**Exercise**
Print every line of the listing exactly, please.

══════════

HSE06 predicts that Pd2Te2IBr3 (space group Pm) has a calculated band gap Eg of 0.4 eV.

PBEsol gives Mg2VO3 (space group C2/m) a magnetic moment per atom of 0.0 μB/atom.

PET-OMat-S (machine-learned potential) gives 2H-Ag (+6.75% shear strain between [0001] and [11-20]) (remark: without LO-TO splitting) an ω_max(Γ) of 162 cm⁻¹.

LDA gives Sr3As2 (space group P-3m1) a calculated band gap Eg of 0.5 eV.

DFT results

We ran r²SCAN+rVV10 on Tl₄YCl₇ (thallium yttrium chloride) (C2/m) and found that its energy offset between the first and second valence bands is 0.26 eV.

When Mn4Nb2O9 (Cc) is calculated with r²SCAN+U shifted to the HSE06 gap, the direct optical absorption onset E_onset at 1 μm⁻¹ is 3.47 eV, the theoretical absorption edge offset above E_g is 0.06 eV, the direct optical absorption onset E_onset at 10 μm⁻¹ is 3.70 eV, the α_dir(589 nm) is 0.00 per μm and the maximum theoretical PV efficiency for a 0.5-micrometer-thick absorber (direct absorption only) is 1.4 %.

When Sr2BiMnSe5 (Cmc21) is calculated with r²SCAN+rVV10, the manganese site moment is 3.81 μ_B.

When NaLiLu₂F₈ (sodium lithium lutetium fluoride) (Cmcm) is calculated with DFT (r2SCAN), the volume is 12.1 Å^3/atom.

When Co₃Si (cobalt silicide) (Fm3̄m) is calculated with DFT (r2SCAN) (remark: metallic, and in good metals electrons carry most of the heat), the K/G is 2.20, the longitudinal sound velocity is 6.73 km/s, the shear sound velocity is 3.58 km/s, the Debye sound velocity v_D is 4.00 km/s, the Debye temperature θ_D is 542 K and the minimum lattice thermal conductivity κ_min is 1.6 W/m·K.

We ran hybrid DFT (HSE06) on Cs₃Pb₂Cl₉ (cesium lead chloride) (P3̄m1) and found that its theoretical band gap is 0.00 eV.

We ran DFT (r2SCAN) on Sn3B3O7F (Pna21) and found that its bulk modulus is 27 GPa.

We ran r²SCAN+rVV10 on rock-salt strontium telluride and found that its bulk modulus is 37 GPa. When SrTe (Fm-3m) is measured, the bulk modulus is 40 GPa (powder, high-pressure X-ray diffraction).

We ran r²SCAN+U on SrCoWO₆ (strontium cobalt tungsten oxide) (C2) and found that its average cobalt spin moment with its induced spin polarisation included is 1 μ_B.

When Mg4AuSn2 (Cmmm) is calculated with DFT (r2SCAN), the Im ε_inter at ħω = 3 eV is 14 and the Im ε_inter at ħω = 5 eV is 3.1.

When FePS (Pmn2₁) is calculated with DFT (r2SCAN), the bulk modulus is 150 GPa.

We ran DFT (r2SCAN) on Ta₃AlB₄ (tantalum aluminum boride) (Pmmm) and found that its mean atoms-in-molecules (AIM) charge on Ta is 1.03 e, its mean atoms-in-molecules (AIM) charge on Al is 1.22 e and its mean atoms-in-molecules (AIM) charge on B is -1.07 e.

We ran DFT (r2SCAN) on Ti₂Rh₃Ge (titanium rhodium germanide) (Cmmm) and found that its first-neighbor distance r(Ti–Rh) is 2.65 Å and its first-neighbor distance r(Rh–Ge) is 2.68 Å.

We ran DFT (r2SCAN) on CuAuSi (F-43m) and found that its CIELAB lightness L* is 94, its CIE 1976 a* coordinate is -8, its CIE 1976 b* coordinate is 47 and its CIE 1976 a,b chroma is 48.

When CrSnSe3 (R-3) is calculated with DFT (r2SCAN), the plasma energy is 1.81 eV, the v_F,rms is 2.74 ×10⁵ m/s, the ρ_0 × λ is 45.8 ×10⁻¹⁶ Ω m², the smallest intraband plasma frequency is 1.67 eV, the ω_p,max is 1.87 eV and the ρ × λ (best axis) is 43.3 ×10⁻¹⁶ Ω m².

When Sr4TiN4 (P-1) is calculated with DFT (r2SCAN), the m_e* at 22° from [101̄] is 0.40 m0, the electron effective mass m* along a direction tilted 25° from the reciprocal axis b* is 0.56 m0 and the m_e* at 9° from [111] is 0.75 m0.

══════════

**Output**
HSE06 predicts that Pd2Te2IBr3 (space group Pm) has a calculated band gap Eg of 0.4 eV.

PBEsol gives Mg2VO3 (space group C2/m) a magnetic moment per atom of 0.0 μB/atom.

PET-OMat-S (machine-learned potential) gives 2H-Ag (+6.75% shear strain between [0001] and [11-20]) (remark: without LO-TO splitting) an ω_max(Γ) of 162 cm⁻¹.

LDA gives Sr3As2 (space group P-3m1) a calculated band gap Eg of 0.5 eV.

DFT results

We ran r²SCAN+rVV10 on Tl₄YCl₇ (thallium yttrium chloride) (C2/m) and found that its energy offset between the first and second valence bands is 0.26 eV.

When Mn4Nb2O9 (Cc) is calculated with r²SCAN+U shifted to the HSE06 gap, the direct optical absorption onset E_onset at 1 μm⁻¹ is 3.47 eV, the theoretical absorption edge offset above E_g is 0.06 eV, the direct optical absorption onset E_onset at 10 μm⁻¹ is 3.70 eV, the α_dir(589 nm) is 0.00 per μm and the maximum theoretical PV efficiency for a 0.5-micrometer-thick absorber (direct absorption only) is 1.4 %.

When Sr2BiMnSe5 (Cmc21) is calculated with r²SCAN+rVV10, the manganese site moment is 3.81 μ_B.

When NaLiLu₂F₈ (sodium lithium lutetium fluoride) (Cmcm) is calculated with DFT (r2SCAN), the volume is 12.1 Å^3/atom.

When Co₃Si (cobalt silicide) (Fm3̄m) is calculated with DFT (r2SCAN) (remark: metallic, and in good metals electrons carry most of the heat), the K/G is 2.20, the longitudinal sound velocity is 6.73 km/s, the shear sound velocity is 3.58 km/s, the Debye sound velocity v_D is 4.00 km/s, the Debye temperature θ_D is 542 K and the minimum lattice thermal conductivity κ_min is 1.6 W/m·K.

We ran hybrid DFT (HSE06) on Cs₃Pb₂Cl₉ (cesium lead chloride) (P3̄m1) and found that its theoretical band gap is 0.00 eV.

We ran DFT (r2SCAN) on Sn3B3O7F (Pna21) and found that its bulk modulus is 27 GPa.

We ran r²SCAN+rVV10 on rock-salt strontium telluride and found that its bulk modulus is 37 GPa. When SrTe (Fm-3m) is measured, the bulk modulus is 40 GPa (powder, high-pressure X-ray diffraction).

We ran r²SCAN+U on SrCoWO₆ (strontium cobalt tungsten oxide) (C2) and found that its average cobalt spin moment with its induced spin polarisation included is 1 μ_B.

When Mg4AuSn2 (Cmmm) is calculated with DFT (r2SCAN), the Im ε_inter at ħω = 3 eV is 14 and the Im ε_inter at ħω = 5 eV is 3.1.

When FePS (Pmn2₁) is calculated with DFT (r2SCAN), the bulk modulus is 150 GPa.

We ran DFT (r2SCAN) on Ta₃AlB₄ (tantalum aluminum boride) (Pmmm) and found that its mean atoms-in-molecules (AIM) charge on Ta is 1.03 e, its mean atoms-in-molecules (AIM) charge on Al is 1.22 e and its mean atoms-in-molecules (AIM) charge on B is -1.07 e.

We ran DFT (r2SCAN) on Ti₂Rh₃Ge (titanium rhodium germanide) (Cmmm) and found that its first-neighbor distance r(Ti–Rh) is 2.65 Å and its first-neighbor distance r(Rh–Ge) is 2.68 Å.

We ran DFT (r2SCAN) on CuAuSi (F-43m) and found that its CIELAB lightness L* is 94, its CIE 1976 a* coordinate is -8, its CIE 1976 b* coordinate is 47 and its CIE 1976 a,b chroma is 48.

When CrSnSe3 (R-3) is calculated with DFT (r2SCAN), the plasma energy is 1.81 eV, the v_F,rms is 2.74 ×10⁵ m/s, the ρ_0 × λ is 45.8 ×10⁻¹⁶ Ω m², the smallest intraband plasma frequency is 1.67 eV, the ω_p,max is 1.87 eV and the ρ × λ (best axis) is 43.3 ×10⁻¹⁶ Ω m².

When Sr4TiN4 (P-1) is calculated with DFT (r2SCAN), the m_e* at 22° from [101̄] is 0.40 m0, the electron effective mass m* along a direction tilted 25° from the reciprocal axis b* is 0.56 m0 and the m_e* at 9° from [111] is 0.75 m0.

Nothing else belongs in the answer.